ASHBURN – I write today as a fan and friend mourning a tragic loss; as a very close friend – whom the entire Northern Virginia area called its brother – passed away Monday morning after attending the NFC East Championship game at Fed Ex Field, Sunday night.
Andreas loved his Washington Redskins and the Burgundy & Gold pumped through his veins from birth. I hold special memories of ‘Dre’ from several Redskins games we attended together, some of which occurred more than 20 years ago. One Sunday morning during the 1991 Super Bowl season, Andreas and I drove to RFK in hopes of obtaining tickets from a scalper.
This was of course before the Internet and you had better odds of hitting the lottery than finding someone willing to give up their Redskin tickets.

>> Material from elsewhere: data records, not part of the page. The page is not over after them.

Compound, Functional, Remark, Predicted optical band gap E_g from the Tauc plot [eV]
non-crystalline 39.8Al2O3-29.7B2O3-30.5CaO (mol%), ML-r2SCAN with HSE06's shift, a learned potential made the glass; this method failed a lab check, 6.39
amorphous Si53Al40Ca7 oxide, ML-r2SCAN with HSE06's shift, a learned potential made the glass; this method failed a lab check, 6.51
non-crystalline 31.9Al2O3-21.6Y2O3-19La2O3-27.6SiO2 (mol%), ML-r2SCAN with HSE06's shift, a learned potential made the glass; this method failed a lab check, 6.02
non-crystalline 91Nb2O5-9Ta2O5 (mol%), ML-r2SCAN with HSE06's shift, a learned potential made the glass; this method failed a lab check, 4.15
non-crystalline 54Bi2O3-39Al2O3-7La2O3 (mol%), ML-r2SCAN with HSE06's shift, a learned potential made the glass; this method failed a lab check, 3.47
non-crystalline Nb0.73Mg0.2Ti0.07O1.684N0.321, ML-r2SCAN with HSE06's shift, a learned potential made the glass; this method failed a lab check, 3.60
non-crystalline Ge57Te43, ML-r2SCAN with HSE06's shift, a learned potential made the glass; this method failed a lab check, 0.33
amorphous Si28Sb12Se60, ML-r2SCAN with HSE06's shift, a learned potential made the glass; this method failed a lab check, 1.93
non-crystalline Al0.51Ta0.49O1.706N0.19, ML-r2SCAN with HSE06's shift, a learned potential made the glass; this method failed a lab check, 4.29
non-crystalline Si0.66Al0.23Sr0.11O0.906N0.579, ML-r2SCAN with HSE06's shift, a learned potential made the glass; this method failed a lab check, 5.25
amorphous Zr38Ti34Ba28 oxide, ML-r2SCAN with HSE06's shift, a learned potential made the glass; this method failed a lab check, 4.63
non-crystalline 85.1ZnO-14.9B2O3 (mol%), ML-r2SCAN with HSE06's shift, a learned potential made the glass; this method failed a lab check, 3.07
non-crystalline 53.3SiO2-38SrO-8.7Al2O3 (mol%), ML-r2SCAN with HSE06's shift, a learned potential made the glass; this method failed a lab check, 6.12
non-crystalline Si0.87Ca0.13O1.733N0.091, ML-r2SCAN with HSE06's shift, a learned potential made the glass; this method failed a lab check, 6.56
amorphous Al53Si33Na14 oxynitride with 50% N, ML-r2SCAN with HSE06's shift, a learned potential made the glass; this method failed a lab check, 4.66
non-crystalline 61SiO2-31SrO-8GeO2 (mol%), ML-r2SCAN with HSE06's shift, a learned potential made the glass; this method failed a lab check, 5.85
amorphous Ba40Ti38Sc12Si10 oxide, ML-r2SCAN with HSE06's shift, a learned potential made the glass; this method failed a lab check, 4.75
non-crystalline P0.87Mg0.13O0.609N1.131, ML-r2SCAN with HSE06's shift, a learned potential made the glass; this method failed a lab check, 5.20
non-crystalline 74SnO2-10.5In2O3-15.5GeO2 (mol%), ML-r2SCAN with HSE06's shift, a learned potential made the glass; this method failed a lab check, 2.30
amorphous Si71Cu17B12 oxynitride with 50% N, ML-r2SCAN with HSE06's shift, a learned potential made the glass; this method failed a lab check, 4.19
amorphous Li50Zr35W15 oxide, ML-r2SCAN with HSE06's shift, a learned potential made the glass; this method failed a lab check, 4.36
non-crystalline La0.45Si0.28Zr0.27O0.71N0.71, ML-r2SCAN with HSE06's shift, a learned potential made the glass; this method failed a lab check, 3.35
non-crystalline Zr0.63Lu0.37O0.726N0.726, ML-r2SCAN with HSE06's shift, a learned potential made the glass; this method failed a lab check, 3.05
non-crystalline 40HfO2-34.6ZrO2-17.3SiO2-8.1Bi2O3 (mol%), ML-r2SCAN with HSE06's shift, a learned potential made the glass; this method failed a lab check, 4.52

Estimates, from a fitted model

ML-estimated Debye temperature θ_D [K]:
SeNbZr, 320
Mg3MnAlCo3, 400
BaFe$_{2}$, 180
SrCo2Ga9, 320
SmPt2B2C, 350
NbMnSn (Ima2), 320
LiSb, 220
LaSi$_{2}$Pd$_{3}$, 300
CsSmMgSb4Te9, 170
Nb$_{2}$RuPtZn$_{2}$, 330
Au$_{0.1}$Pt$_{0.9}$Te$_{2}$ (P-3m1, #164), 200
SrSnSe2 (P21/c), 210
V$_{3}$Zr, 270
Si$_{2}$Rh, 390
TbCu3Si2, 400
LaAlGe$_{4}$, 270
Estimates from a network trained on simulations (not first-principles results):

ML-r2SCAN meta-GGA gives non-crystalline Ge0.7Al0.13Mg0.09Sc0.08O1.247N0.372 (remark: a learned potential made the glass) an energy of formation of -1.99 eV/atom.
ML-r2SCAN meta-GGA predicts that non-crystalline Ge0.54Ta0.39Ti0.07O1.624N0.381 (remark: a learned potential made the glass) has an energy of formation of -2.15 eV/atom.
ML-r2SCAN meta-GGA predicts that amorphous Si74Ti14Sr12 oxynitride with 29% N (remark: a learned potential made the glass) has an energy of formation of -2.40 eV/atom.
ML-r2SCAN meta-GGA gives amorphous As75Ti20Sc5 oxynitride with 10% N (remark: a learned potential made the glass) an energy of formation of -2.01 eV/atom.
ML-r2SCAN meta-GGA predicts that non-crystalline 33.1Al2O3–56.1SiO2–6.5La2O3–4.3Sc2O3 (mol%) (remark: a learned potential made the glass) has an energy of formation of -3.13 eV/atom.
ML-r2SCAN meta-GGA predicts that non-crystalline Si0.67Al0.22Sc0.11O1.245N0.393 (remark: a learned potential made the glass) has an energy of formation of -2.52 eV/atom.
ML-r2SCAN+D3 gives amorphous Sb31S69 (remark: a learned potential made the glass) an energy of formation of -0.12 eV/atom.
ML-r2SCAN meta-GGA predicts that non-crystalline 89.5SiO2–10.5Al2O3 (mol%) (remark: a learned potential made the glass) has an energy of formation of -2.93 eV/atom.
ML-r2SCAN+D3 gives non-crystalline Ge23Al7Se70 (remark: a learned potential made the glass) an energy of formation of -0.24 eV/atom.
ML-r2SCAN+D3 gives amorphous As51S49 (remark: a learned potential made the glass) an energy of formation of -0.03 eV/atom.
ML-r2SCAN meta-GGA predicts that non-crystalline Si0.81Ti0.19O1.106N0.596 (remark: a learned potential made the glass) has an energy of formation of -2.20 eV/atom.
ML-r2SCAN meta-GGA gives non-crystalline 88.3SiO2–11.7La2O3 (mol%) (remark: a learned potential made the glass) an energy of formation of -3.09 eV/atom.
ML-r2SCAN meta-GGA gives non-crystalline 71SiO2–27.1Ta2O5–1.9Sc2O3 (mol%) (remark: a learned potential made the glass) an energy of formation of -2.95 eV/atom.
ML-r2SCAN meta-GGA predicts that amorphous As51Mg31Ta18 oxide (remark: a learned potential made the glass) has an energy of formation of -2.44 eV/atom.
ML-r2SCAN+D3 gives non-crystalline Ge22Sb25Si7Te35S11 (remark: a learned potential made the glass) an energy of formation of -0.01 eV/atom.
ML-r2SCAN+D3 gives non-crystalline Ge20Si23Te18S39 (remark: a learned potential made the glass) an energy of formation of -0.29 eV/atom.
ML-r2SCAN meta-GGA gives amorphous Se96Ti4 oxynitride with 33% N (remark: a learned potential made the glass) an energy of formation of -1.08 eV/atom.
ML-r2SCAN+D3 predicts that non-crystalline As22Ga6Te60Se12 (remark: a learned potential made the glass) has an energy of formation of 0.03 eV/atom.
ML-r2SCAN meta-GGA gives non-crystalline 29.6Ta2O5–43.7SiO2–11.3La2O3–15.5TiO2 (mol%) (remark: a learned potential made the glass) an energy of formation of -3.08 eV/atom.
ML-r2SCAN meta-GGA gives amorphous Al74Ta20Si6 oxide (remark: a learned potential made the glass) an energy of formation of -3.07 eV/atom.
ML-r2SCAN meta-GGA predicts that non-crystalline 88SiO2–8.7Y2O3–3.3SrO (mol%) (remark: a learned potential made the glass) has an energy of formation of -3.06 eV/atom.
ML-r2SCAN meta-GGA predicts that non-crystalline 71.1SiO2–20.5Sc2O3–8.4MgO (mol%) (remark: a learned potential made the glass) has an energy of formation of -3.15 eV/atom.
ML-r2SCAN meta-GGA predicts that amorphous Al44Si40La16 oxynitride with 35% N (remark: a learned potential made the glass) has an energy of formation of -2.45 eV/atom.
ML-r2SCAN meta-GGA predicts that amorphous Si59Ta22Tb19 oxide (remark: a learned potential made the glass) has an energy of formation of -3.03 eV/atom.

Estimates, from a fitted model

For each compound: ML-estimated hardness [GPa]; ML-estimated melting point T_m [K]; ML-estimated volume per atom [Å³/atom]; ML-estimated ΔH_f [eV/atom]
ZrN0.9504As0.0096 is 18, 3315, 12.12, -1.91
ZrTaTiMnNb is 5.5, 1688, 17.57, -0.11
YBeCuS3 is 3.7, 1449, 18.03, -1.46
BaNaLuS3 is 2.4, 1745, 24.8, -2.16
Fm-3m VAg2Sn is 1.8, 1110, 17.68, 0.03
SmOs3P is 9, 2242, 16.21, -0.48
Mn2.66Si1.8Ge0.2Ru5 is 10, 1990, 13.03, -0.42
HoFeB4 is 19, 2365, 9.54, -0.63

crystal  space group  system  functional  IP [eV]
CaNa₂GeSe₄  I222  (0 0 1) surface plane  ML-r2SCAN+rVV10  5.10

Output of a DFT surrogate for known or invented materials

[ML-r2SCAN+rVV10 with HSE06 band edges] orthorhombic P(010) grown on hexagonal MoTe2(0001): valence band offset E_v(P) − E_v(MoTe2) = 0.62 eV
[ML-r2SCAN+rVV10 with HSE06 band edges] P42/mnm IrO2(100) on R-3m RbYS2(10-14) (remark: this method failed a lab check): electron barrier height = 1.78 eV
[ML-DFT (r2SCAN)] SiAs2S4 in C2: r2SCAN high-frequency relative permittivity = 5.73
[ML-r2SCAN+rVV10] (11-21) TlAl6KB2 surface in P6/mmm, no. 191: E_surf = 0.93 J m-2
[ML-r2SCAN with HSE06 band edges] silicon carbide in P3m1, no. 156, phosphorus replacing carbon, in the growth environment that most promotes this defect (remark: further charges may be stable): ΔH_f (E_F = E_VBM + E_g/2) = 1.23 eV
[ML-r2SCAN+rVV10 with HSE06 band edges] TiN(001) on top of Ca-ended CaSnO3(010): electron barrier height = -0.17 eV
[ML-DFT (r2SCAN)] (100) magnesium stannide surface in Fd-3m, no. 227: E_surf = 0.67 J m-2
[ML-r2SCAN+rVV10] hexagonal BaAgP(0001) on top of monoclinic HfSe3(001) (remark: this method failed a lab check): work of interfacial separation = 0.92 J m-2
Predictions of a model fitted to DFT for materials that may not exist:

ML-r2SCAN gives the (112) surface of Zn2SeS [P-4m2] a valence band maximum below the vacuum level of 6.13 eV.
ML-r2SCAN predicts that amorphous SiO2 covered by Ni3Ir (remark: a learned potential made the glass) has an unrelaxed work of separation of 0.81 J/m^2.
ML-HSE06 predicts that PrIn2AlSe6 [C2/c] (remark: 4f levels left out) has an estimated band gap of 2.07 eV.
ML-r²SCAN+rVV10 predicts that V6GePbO19 [I-4m2] has a B_0 of 66 GPa.
ML-r2SCAN predicts that V25Ga3Pd2 [P4332] has an estimated band gap of 0.00 eV.
ML-r2SCAN predicts that BaAlO(BO3) [P1] (remark: without LO-TO splitting) has a maximum zone-center phonon frequency (no LO-TO splitting) of 1314 cm^-1.
ML-r2SCAN predicts that amorphous Se79Sc21 oxide (remark: a learned potential made the glass) has an estimated bandgap with tail states of 3.23 eV.
an ML model of the study of adsorption in HSE06+D4 (starting from r²SCAN's structures) predicts that the (1 0 0) facet of CaPd4F12 [Im-3] has an adsorption energy E_ads of CO calculated using HSE06 with the D4 dispersion correction of -1.07 eV.
an ML model of a learned potential predicts that amorphous Si0.52La0.41Ta0.07O1.38N0.3 has a dens. of 4.78 g/cc.
ML-r²SCAN+rVV10 predicts that Fm-3m Rh(111) on P63/mmc Zr(0001) (remark: this method failed a lab check) has an ideal work of separation of 5.72 J/m^2.
ML-HSE06 gives Ho_Sr in Sr4SbAsO [I4mm] (remark: further charges may be stable; 4f levels left out) a (+/0) CTL above the VBM of 1.76 eV.
ML-r2SCAN predicts that zinc orthogermanate [Cmmm] has a static dielectric constant κ of 14.0.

Predictions of a model fitted to DFT for possibly hypothetical materials (not simulated directly)

## monoclinic In2Co2La2C (space group #12), (101)-oriented surface
ML-DFT-PBEsol results
work function: 3.52 eV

Estimates, from a fitted model

For each compound: ML-estimated thermal conductivity [W/(cm K)]; ML-estimated Young's modulus [gigapascals]; ML-estimated enthalpy of formation [eV per atom]
K3Ge3Sb2Br21 | 0.0038 14.7 -0.9
RuPb2 (Fddd) | 0.09 78 0.11
SCoSn | 0.042 162 -0.40
B3Ca4ErS10 | 0.014 61 -1.6
Cd2Ge | 0.12 66 0.01
NiTa2S6 (C2/m, No. 12) | 0.08 72 -0.9
SnBaS3 | 0.010 68 -1.4
ordered MgSn0.5Ge0.5As2 (I-4, No. 82) | 0.049 67 -0.35
FeAsH5SiO8 | 0.021 81 -1.6
Er2GeO5 (C2/c, No. 15) | 0.036 144 -3.3
Al1.4Ga0.6O3 | 0.10 338 -3.1
GeS0.49Se0.51 | 0.015 49.5 -0.33
CoFeSb | 0.18 154 -0.09
CaSm2O4 | 0.022 150 -3.6
BaSi3 | 0.09 73 -0.35
Zr0.8Ti0.2CoSb | 0.12 199 -0.76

Pnma CaTiO3(010) on Fm-3m SrO(100) by ML-r²SCAN+rVV10 (remark: this method failed a lab check) -> work of separation 1.9 J/m²
tetragonal Zn4Cu4Sc (space group I4/mmm) by ML-r²SCAN -> plasma frequency 5.7 eV
monoclinic Ru6PdFe12Ga2 (space group P21/c) by ML-r²SCAN -> formation energy -0.1 eV per atom
monoclinic CaCuO2 (space group C2/m), (110) slab, from the bulk band edges by ML-r²SCAN+U -> ionization potential 4.1 eV
orthorhombic Co2W (space group Immm), (013) slab by ML-r²SCAN -> work function 4.8 eV
monoclinic GaZnAgTe3 (space group Cc) by ML-r²SCAN+rVV10 -> mean electron effective mass 0.10 electron masses
crystalline ReHf on amorphous HfO2, with 4.5 O/nm² at the interface by ML-r²SCAN (remark: a learned potential made the glass; this method failed a lab check) -> effective work function 3.7 eV
Ta5As4 on Si(110) by ML-r²SCAN with HSE06 band edges (remark: this method failed a lab check) -> electron barrier 0.5 eV
orthorhombic EuRbPSe4 (space group Pnma) by ML-r²SCAN+rVV10 -> mean electron effective mass 0.8 electron masses
cubic VCoMnSi (space group F-43m), (110) slab by ML-r²SCAN -> surface energy 2.3 J/m²
ZrSiS–monolayer GaSe interface by ML-r²SCAN+rVV10 with HSE06 band edges (remark: this method failed a lab check) -> electron barrier 1.5 eV
tetragonal TeSr3Fe (space group I4mm) by ML-r²SCAN+rVV10 -> predicted band gap 0.0 eV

Approximate values from a learned model for possibly hypothetical materials.

Q: What does ML-r2SCAN give for TiGdZn2O6 (No. 146)?
A: The E_f is -2.5 eV/atom.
Output of a DFT surrogate for materials that may not exist

With ML-DFT-r2SCAN, we obtain for V_Zn× in ZnAl3B3N6 (space group Pm) (Zn-rich limit) a defect formation enthalpy ΔH$_{f}$ of -0.01 eV.
With ML-DFT-r2SCAN, we obtain for Rb$_{2}$Ga$_{2}$Sb$_{2}$O$_{7}$ (space group No. 152) (remark: without LO-TO splitting) an ω$_{max}$(Γ) of 866 cm-1.
With ML-DD-RSH-CAM with spin-orbit coupling, we obtain for Mg$_{6}$Cd$_{9}$Hg$_{4}$Te$_{5}$Se$_{14}$ (space group No. 46) an estimated E$_{gap}$ of 1.70 eV.
Calculations on Pd$_{12}$O$_{6}$BrF$_{11}$ (space group No. 4) with ML-DFT-r2SCAN yield a formation energy of -0.99 eV per atom.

Predictions of a model fitted to DFT for materials that may not exist.

ML-r2SCAN+rVV10 predicts that As54Sb28Se18 glass (remark: a learned potential made the glass) has a density of 5.31 g/cm³.
ML-HSE06 + spin-orbit coupling predicts that the interface of Al0.375Ga0.625As0.875P0.125 with AlP, strained to ZnS (110) (remark: this method failed a lab check) has an electron barrier from the first layer into the second of -0.35 eV.
ML-r2SCAN gives Co2Pd2Au (space group I4/mmm) a shear modulus of 60 GPa.
ML-HSE06 + spin-orbit coupling gives the interface of InGaAs (50% In) with ZnSTe (81.25% Te), strained to InAs0.25P0.75 (001) (remark: this method failed a lab check) a hole barrier from the first layer into the second of 0.18 eV.
ML-r2SCAN predicts that FeGeMn2Si3 (space group C2/m) has a shear modulus of 112 GPa.
ML-HSE06 gives CaCo2Ge2Mn (space group C2/m) an estimated band gap of 0.00 eV.
ML-r2SCAN+rVV10 gives ZnO-SiO2-TiO2 glass (molar ratio 44:31:25) (remark: a learned potential made the glass) a density of 3.93 g/cm³.
ML-r2SCAN+rVV10 predicts that In2O3-GeO2-SnO2 glass (molar ratio 35.1:58.1:6.8) (remark: a learned potential made the glass) has a formation energy of -1.77 eV/atom.
ML-r2SCAN+rVV10 gives amorphous Ti48Zr33Al19 oxide (remark: a learned potential made the glass) a density of 4.39 g/cm³.
ML-HSE06 gives amorphous As59Al34Ti7 oxide (remark: a learned potential made the glass) an estimated gap with tail states of 4.60 eV.
ML-r2SCAN predicts that the B6Co21Zn2 (100) surface (space group Fm-3m) has a surface energy of 2.48 J/m2.
an ML model of the study of adsorption in HSE06+D4 (starting from r2SCAN's structures) gives the CHf2N (10-14) surface (space group R-3m) an adsorption energy of O by HSE06+D4 of 0.05 eV.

Unfortunately we were duped by a seedy- looking gentleman, with seats that were not together. So instead of sitting apart, we roamed the stadium in search of empty seats to “hold” until the proper owners returned to kick us out. Many fans might find this scenario a nightmare, but not us. It turned out to be the second best game we had ever seen. (The best would soon follow.) We cheered and chanted from views near the field, the 50-yard-line, the corner end zone, and the nose bleeds. And in the fourth quarter we watched the ‘Skins finish off the Cowboys from under the bouncing, steel rafters at the 10-yard-line; All the while carrying our beers in hand, as Andreas and I had recently turned 22 and 21, respectively.
A few weeks later, my father took me and Andreas to the famous “Seat Cushion Game” where Washington annihilated Atlanta, 56-17 in the playoffs. Dre and I agreed this was the best football experience imaginable, in spite of freezing temperatures and a torrential downpour. Actually, those elements helped make the game special because 65 thousand fans chose to withstand the weather and watch their beloved Redskins fight their way to the Super Bowl.
I have a few friends who are not sports fans and they always find the unrelenting need to argue the importance of sports, or lack there-of-it, with me. Their main argument is that football is “just a game” with no impending effect upon humanity. I strongly disagree and believe sporting events to be enormous parties where people, who share a common bond, can celebrate that love together. These experiences create brilliant, life-long memories like the ones Andreas and I shared 20 years ago. Magic exists in these memories – as they never end. Whenever Andreas and I got together, those experiences usually came up in conversation. It was as if we transported ourselves back to RFK stadium, but without our hair gel and tightly cuffed jeans.
Andreas found humor and love in everything he did throughout his life and I feel extremely fortunate and proud to have experienced many of those times with Dre, his family and our friends. Our brother in friendship will forever be missed, but the memories and love which he bestowed upon us shall forever change all who knew him, for the best.